## Work to be completed
In the forum thread below, what does fresco say prospective parents should be obliged to do before being issued with an antidote?

I'm calmer now, thank you for indulging me...

Sorry to depress everyone.

Sarah
x
0 Replies
 
fresco
 
  1  
Reply Tue 12 Sep, 2006 08:49 am
smorgs,

I've often thought it might be an idea to add a contraceptive agent to British tap water and that prospective parents should be obliged to take parenting classes beore being issued with an antidote. Unfortunately "career pregnancy" is an attractive option to some of the ignorant specimens we are producing from our "education" system.
0 Replies
 
Lord Ellpus
 
  1  
Reply Tue 12 Sep, 2006 08:58 am
Yep, Social Services involvement, methinks.

I'm sorry you've had a bad day, Sarah. It certainly is a sh*tty thing sometimes, working with the public. Beats my horse shagger interview hands down.
If your job is anything like mine (and I would imagine that we work with very similar individuals) you've probably had all the nasty stuff happen to you as well. Being sworn at, threatened with violence, having your car scratched and worst of all, being spat on (I HATE that).

## Data excerpt
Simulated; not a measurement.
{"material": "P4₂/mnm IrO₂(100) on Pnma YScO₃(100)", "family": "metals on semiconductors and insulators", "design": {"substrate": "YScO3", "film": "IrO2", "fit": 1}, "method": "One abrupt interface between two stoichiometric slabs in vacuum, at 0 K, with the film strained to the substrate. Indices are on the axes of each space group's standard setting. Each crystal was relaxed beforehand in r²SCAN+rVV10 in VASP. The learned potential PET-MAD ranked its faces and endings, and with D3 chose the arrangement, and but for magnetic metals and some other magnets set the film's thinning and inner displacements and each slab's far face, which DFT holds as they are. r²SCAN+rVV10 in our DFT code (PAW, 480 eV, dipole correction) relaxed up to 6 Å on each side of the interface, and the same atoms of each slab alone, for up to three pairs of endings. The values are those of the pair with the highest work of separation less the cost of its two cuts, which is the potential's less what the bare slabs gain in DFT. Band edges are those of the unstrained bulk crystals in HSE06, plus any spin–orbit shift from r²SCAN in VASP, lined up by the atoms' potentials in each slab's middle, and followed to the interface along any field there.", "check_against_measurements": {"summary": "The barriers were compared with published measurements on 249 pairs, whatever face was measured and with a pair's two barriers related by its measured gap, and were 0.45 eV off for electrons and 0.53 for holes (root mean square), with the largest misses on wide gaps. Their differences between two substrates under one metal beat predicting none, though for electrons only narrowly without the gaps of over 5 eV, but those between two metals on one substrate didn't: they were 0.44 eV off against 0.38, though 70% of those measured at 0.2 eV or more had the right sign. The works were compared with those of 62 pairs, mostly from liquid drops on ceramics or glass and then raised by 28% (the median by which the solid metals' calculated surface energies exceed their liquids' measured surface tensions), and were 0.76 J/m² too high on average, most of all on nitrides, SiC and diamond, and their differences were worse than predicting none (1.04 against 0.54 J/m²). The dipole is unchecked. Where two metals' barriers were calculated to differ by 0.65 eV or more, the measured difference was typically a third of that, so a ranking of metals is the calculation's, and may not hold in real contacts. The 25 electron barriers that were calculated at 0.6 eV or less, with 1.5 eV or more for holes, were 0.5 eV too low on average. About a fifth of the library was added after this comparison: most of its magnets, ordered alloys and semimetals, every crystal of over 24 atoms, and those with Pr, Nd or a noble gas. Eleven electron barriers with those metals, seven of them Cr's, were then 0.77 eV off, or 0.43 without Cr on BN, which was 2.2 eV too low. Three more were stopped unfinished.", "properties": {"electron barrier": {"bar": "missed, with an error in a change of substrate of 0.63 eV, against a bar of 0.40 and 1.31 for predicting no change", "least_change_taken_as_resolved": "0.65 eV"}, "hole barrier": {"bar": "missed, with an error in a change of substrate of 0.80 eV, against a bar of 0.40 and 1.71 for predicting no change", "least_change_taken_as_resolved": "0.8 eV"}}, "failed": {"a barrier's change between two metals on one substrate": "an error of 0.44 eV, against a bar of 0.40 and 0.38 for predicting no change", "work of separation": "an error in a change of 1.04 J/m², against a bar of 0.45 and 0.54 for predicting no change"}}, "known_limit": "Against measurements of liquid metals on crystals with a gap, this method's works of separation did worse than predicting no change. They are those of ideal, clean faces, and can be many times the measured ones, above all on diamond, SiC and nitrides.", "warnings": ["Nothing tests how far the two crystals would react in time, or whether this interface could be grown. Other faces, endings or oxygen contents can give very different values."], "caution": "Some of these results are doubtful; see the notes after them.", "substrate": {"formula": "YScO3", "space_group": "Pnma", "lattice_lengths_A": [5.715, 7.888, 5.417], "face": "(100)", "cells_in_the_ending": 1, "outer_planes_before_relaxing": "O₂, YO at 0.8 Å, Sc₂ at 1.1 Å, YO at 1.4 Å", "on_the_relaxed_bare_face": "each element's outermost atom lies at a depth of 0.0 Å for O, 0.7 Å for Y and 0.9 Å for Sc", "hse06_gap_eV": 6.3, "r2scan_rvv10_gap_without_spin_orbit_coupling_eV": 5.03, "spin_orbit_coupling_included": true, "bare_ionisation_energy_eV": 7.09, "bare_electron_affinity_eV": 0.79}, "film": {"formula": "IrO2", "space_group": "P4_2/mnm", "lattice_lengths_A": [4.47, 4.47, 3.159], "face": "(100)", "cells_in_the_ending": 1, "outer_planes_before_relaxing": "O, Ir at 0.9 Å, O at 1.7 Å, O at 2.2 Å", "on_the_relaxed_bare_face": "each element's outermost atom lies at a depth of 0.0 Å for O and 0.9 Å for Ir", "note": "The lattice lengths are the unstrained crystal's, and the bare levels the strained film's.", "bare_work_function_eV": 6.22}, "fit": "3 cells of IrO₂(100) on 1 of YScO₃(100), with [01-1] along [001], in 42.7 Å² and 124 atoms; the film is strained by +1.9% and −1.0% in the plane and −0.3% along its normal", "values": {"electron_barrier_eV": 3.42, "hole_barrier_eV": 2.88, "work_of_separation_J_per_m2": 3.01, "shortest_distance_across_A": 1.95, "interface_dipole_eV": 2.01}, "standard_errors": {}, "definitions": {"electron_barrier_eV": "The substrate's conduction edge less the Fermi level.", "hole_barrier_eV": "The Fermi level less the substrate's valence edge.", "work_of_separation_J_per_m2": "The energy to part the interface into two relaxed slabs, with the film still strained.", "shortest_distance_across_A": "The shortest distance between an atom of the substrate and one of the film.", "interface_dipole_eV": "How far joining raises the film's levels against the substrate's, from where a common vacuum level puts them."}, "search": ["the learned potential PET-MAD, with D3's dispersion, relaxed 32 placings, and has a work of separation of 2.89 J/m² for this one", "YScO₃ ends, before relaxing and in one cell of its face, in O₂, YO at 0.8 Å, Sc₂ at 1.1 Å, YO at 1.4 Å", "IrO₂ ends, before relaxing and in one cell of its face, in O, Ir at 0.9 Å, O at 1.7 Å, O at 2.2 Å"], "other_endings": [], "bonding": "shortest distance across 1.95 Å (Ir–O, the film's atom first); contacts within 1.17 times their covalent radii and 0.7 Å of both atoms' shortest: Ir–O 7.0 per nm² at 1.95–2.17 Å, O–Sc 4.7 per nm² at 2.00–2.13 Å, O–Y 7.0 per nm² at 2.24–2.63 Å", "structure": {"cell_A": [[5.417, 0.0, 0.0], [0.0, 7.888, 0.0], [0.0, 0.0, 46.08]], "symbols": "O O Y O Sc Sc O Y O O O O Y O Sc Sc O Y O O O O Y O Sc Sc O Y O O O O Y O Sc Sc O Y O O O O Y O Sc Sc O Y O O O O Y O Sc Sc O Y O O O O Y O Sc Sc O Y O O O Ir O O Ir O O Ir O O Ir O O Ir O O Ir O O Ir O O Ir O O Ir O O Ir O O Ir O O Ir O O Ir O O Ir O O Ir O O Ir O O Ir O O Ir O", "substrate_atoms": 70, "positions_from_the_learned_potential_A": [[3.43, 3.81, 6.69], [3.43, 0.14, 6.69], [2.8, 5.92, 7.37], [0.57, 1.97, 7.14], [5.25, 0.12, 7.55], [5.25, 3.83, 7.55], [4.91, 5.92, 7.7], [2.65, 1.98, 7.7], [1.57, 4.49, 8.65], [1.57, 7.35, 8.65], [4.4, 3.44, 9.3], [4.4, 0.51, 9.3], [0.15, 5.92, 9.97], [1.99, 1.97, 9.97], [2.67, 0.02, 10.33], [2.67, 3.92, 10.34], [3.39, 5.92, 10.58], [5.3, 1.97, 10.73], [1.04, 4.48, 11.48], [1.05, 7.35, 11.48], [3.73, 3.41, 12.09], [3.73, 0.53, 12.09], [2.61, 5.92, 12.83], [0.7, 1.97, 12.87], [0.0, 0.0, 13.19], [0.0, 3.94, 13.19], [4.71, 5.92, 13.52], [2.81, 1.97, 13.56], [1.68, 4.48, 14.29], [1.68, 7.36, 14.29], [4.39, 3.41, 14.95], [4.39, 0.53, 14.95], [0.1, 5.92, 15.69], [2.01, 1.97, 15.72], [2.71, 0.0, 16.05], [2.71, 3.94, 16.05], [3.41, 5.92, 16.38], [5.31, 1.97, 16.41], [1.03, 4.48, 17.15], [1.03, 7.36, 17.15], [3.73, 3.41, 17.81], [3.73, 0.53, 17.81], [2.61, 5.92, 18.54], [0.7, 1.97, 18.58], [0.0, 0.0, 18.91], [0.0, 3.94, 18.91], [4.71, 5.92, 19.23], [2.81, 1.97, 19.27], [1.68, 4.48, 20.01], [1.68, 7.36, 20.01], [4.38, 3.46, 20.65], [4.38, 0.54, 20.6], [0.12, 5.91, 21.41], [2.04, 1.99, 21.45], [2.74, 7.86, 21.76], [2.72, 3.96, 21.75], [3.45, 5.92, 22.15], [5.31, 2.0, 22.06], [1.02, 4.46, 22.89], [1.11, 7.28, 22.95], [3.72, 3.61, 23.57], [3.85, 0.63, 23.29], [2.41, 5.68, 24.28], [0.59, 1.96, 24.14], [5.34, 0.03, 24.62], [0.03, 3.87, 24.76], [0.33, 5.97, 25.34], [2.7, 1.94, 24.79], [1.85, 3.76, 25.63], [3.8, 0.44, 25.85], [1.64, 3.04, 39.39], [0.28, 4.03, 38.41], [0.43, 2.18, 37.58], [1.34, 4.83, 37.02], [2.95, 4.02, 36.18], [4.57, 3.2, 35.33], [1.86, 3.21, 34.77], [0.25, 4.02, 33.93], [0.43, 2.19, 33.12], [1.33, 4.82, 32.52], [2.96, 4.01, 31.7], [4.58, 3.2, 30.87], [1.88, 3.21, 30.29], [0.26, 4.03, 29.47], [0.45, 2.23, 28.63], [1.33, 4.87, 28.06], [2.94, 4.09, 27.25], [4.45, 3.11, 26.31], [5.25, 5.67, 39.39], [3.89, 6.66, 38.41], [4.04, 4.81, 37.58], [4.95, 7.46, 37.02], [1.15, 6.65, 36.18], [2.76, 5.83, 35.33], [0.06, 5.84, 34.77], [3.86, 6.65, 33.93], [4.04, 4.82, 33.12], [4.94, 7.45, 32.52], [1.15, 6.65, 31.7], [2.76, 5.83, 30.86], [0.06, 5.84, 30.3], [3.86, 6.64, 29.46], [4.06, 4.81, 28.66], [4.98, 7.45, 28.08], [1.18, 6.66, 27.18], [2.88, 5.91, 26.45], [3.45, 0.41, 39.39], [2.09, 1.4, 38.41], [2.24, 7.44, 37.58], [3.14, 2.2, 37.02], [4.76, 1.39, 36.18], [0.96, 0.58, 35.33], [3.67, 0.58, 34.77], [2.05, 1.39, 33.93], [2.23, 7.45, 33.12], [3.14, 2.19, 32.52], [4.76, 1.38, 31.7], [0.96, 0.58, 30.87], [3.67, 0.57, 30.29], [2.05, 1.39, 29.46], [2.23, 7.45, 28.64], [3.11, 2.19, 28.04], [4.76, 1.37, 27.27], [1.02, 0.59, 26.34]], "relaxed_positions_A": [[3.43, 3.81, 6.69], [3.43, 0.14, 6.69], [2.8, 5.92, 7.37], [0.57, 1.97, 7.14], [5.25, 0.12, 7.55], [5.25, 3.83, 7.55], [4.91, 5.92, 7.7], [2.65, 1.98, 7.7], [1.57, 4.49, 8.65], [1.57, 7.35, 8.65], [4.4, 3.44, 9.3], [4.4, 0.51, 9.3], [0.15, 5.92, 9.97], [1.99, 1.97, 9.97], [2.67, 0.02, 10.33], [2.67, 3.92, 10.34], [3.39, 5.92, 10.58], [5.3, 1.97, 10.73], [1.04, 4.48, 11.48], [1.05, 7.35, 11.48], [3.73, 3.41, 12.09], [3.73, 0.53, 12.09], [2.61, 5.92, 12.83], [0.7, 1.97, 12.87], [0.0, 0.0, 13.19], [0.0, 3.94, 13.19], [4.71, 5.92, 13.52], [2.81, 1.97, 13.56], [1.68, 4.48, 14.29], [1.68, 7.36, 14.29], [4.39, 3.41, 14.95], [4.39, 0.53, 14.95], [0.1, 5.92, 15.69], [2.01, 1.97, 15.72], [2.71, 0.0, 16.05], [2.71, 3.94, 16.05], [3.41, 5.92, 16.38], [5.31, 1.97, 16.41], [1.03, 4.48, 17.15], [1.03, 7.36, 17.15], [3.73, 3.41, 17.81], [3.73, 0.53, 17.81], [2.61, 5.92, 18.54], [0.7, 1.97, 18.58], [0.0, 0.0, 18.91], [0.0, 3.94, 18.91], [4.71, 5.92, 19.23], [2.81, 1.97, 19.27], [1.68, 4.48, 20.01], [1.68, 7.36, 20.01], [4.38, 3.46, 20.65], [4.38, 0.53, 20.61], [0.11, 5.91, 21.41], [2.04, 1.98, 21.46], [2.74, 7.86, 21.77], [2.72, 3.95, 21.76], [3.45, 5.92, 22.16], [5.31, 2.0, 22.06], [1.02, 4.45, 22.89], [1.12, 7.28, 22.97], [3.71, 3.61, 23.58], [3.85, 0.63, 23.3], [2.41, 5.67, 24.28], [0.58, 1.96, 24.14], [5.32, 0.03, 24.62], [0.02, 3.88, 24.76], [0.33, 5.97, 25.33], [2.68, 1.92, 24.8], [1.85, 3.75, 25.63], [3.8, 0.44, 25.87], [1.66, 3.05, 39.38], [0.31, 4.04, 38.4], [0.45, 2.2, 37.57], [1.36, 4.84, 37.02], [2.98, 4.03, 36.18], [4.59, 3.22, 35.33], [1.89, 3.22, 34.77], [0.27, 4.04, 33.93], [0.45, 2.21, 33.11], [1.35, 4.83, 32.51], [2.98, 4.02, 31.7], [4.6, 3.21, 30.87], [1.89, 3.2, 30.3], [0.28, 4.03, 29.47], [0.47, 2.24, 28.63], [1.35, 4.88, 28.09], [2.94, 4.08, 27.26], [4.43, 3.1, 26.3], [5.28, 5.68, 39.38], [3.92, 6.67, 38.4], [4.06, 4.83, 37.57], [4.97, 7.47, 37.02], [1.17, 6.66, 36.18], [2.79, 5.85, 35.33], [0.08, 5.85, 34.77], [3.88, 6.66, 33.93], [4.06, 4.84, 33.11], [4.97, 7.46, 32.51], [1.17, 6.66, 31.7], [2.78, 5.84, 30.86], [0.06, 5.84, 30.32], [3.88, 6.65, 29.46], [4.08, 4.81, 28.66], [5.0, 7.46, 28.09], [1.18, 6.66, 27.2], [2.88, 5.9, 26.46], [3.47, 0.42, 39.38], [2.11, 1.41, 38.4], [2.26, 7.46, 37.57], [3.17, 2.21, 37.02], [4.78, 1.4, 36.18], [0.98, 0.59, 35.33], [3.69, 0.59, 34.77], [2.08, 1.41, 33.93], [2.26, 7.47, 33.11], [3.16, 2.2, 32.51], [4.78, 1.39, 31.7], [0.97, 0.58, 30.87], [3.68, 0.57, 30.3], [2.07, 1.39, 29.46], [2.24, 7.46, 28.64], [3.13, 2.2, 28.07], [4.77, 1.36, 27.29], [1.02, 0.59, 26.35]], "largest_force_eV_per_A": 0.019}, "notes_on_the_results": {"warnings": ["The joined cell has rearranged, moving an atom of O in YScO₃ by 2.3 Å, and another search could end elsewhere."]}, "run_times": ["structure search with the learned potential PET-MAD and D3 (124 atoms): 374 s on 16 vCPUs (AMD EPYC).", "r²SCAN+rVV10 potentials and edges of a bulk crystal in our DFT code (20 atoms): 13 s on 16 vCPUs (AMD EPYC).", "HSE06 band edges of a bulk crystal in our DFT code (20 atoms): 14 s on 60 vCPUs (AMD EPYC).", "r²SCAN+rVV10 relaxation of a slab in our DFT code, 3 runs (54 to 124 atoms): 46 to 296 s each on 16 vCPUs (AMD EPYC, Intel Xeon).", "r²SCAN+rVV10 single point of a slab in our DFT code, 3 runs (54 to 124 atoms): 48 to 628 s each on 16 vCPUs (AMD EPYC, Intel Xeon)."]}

## Answer box
Take parenting classes.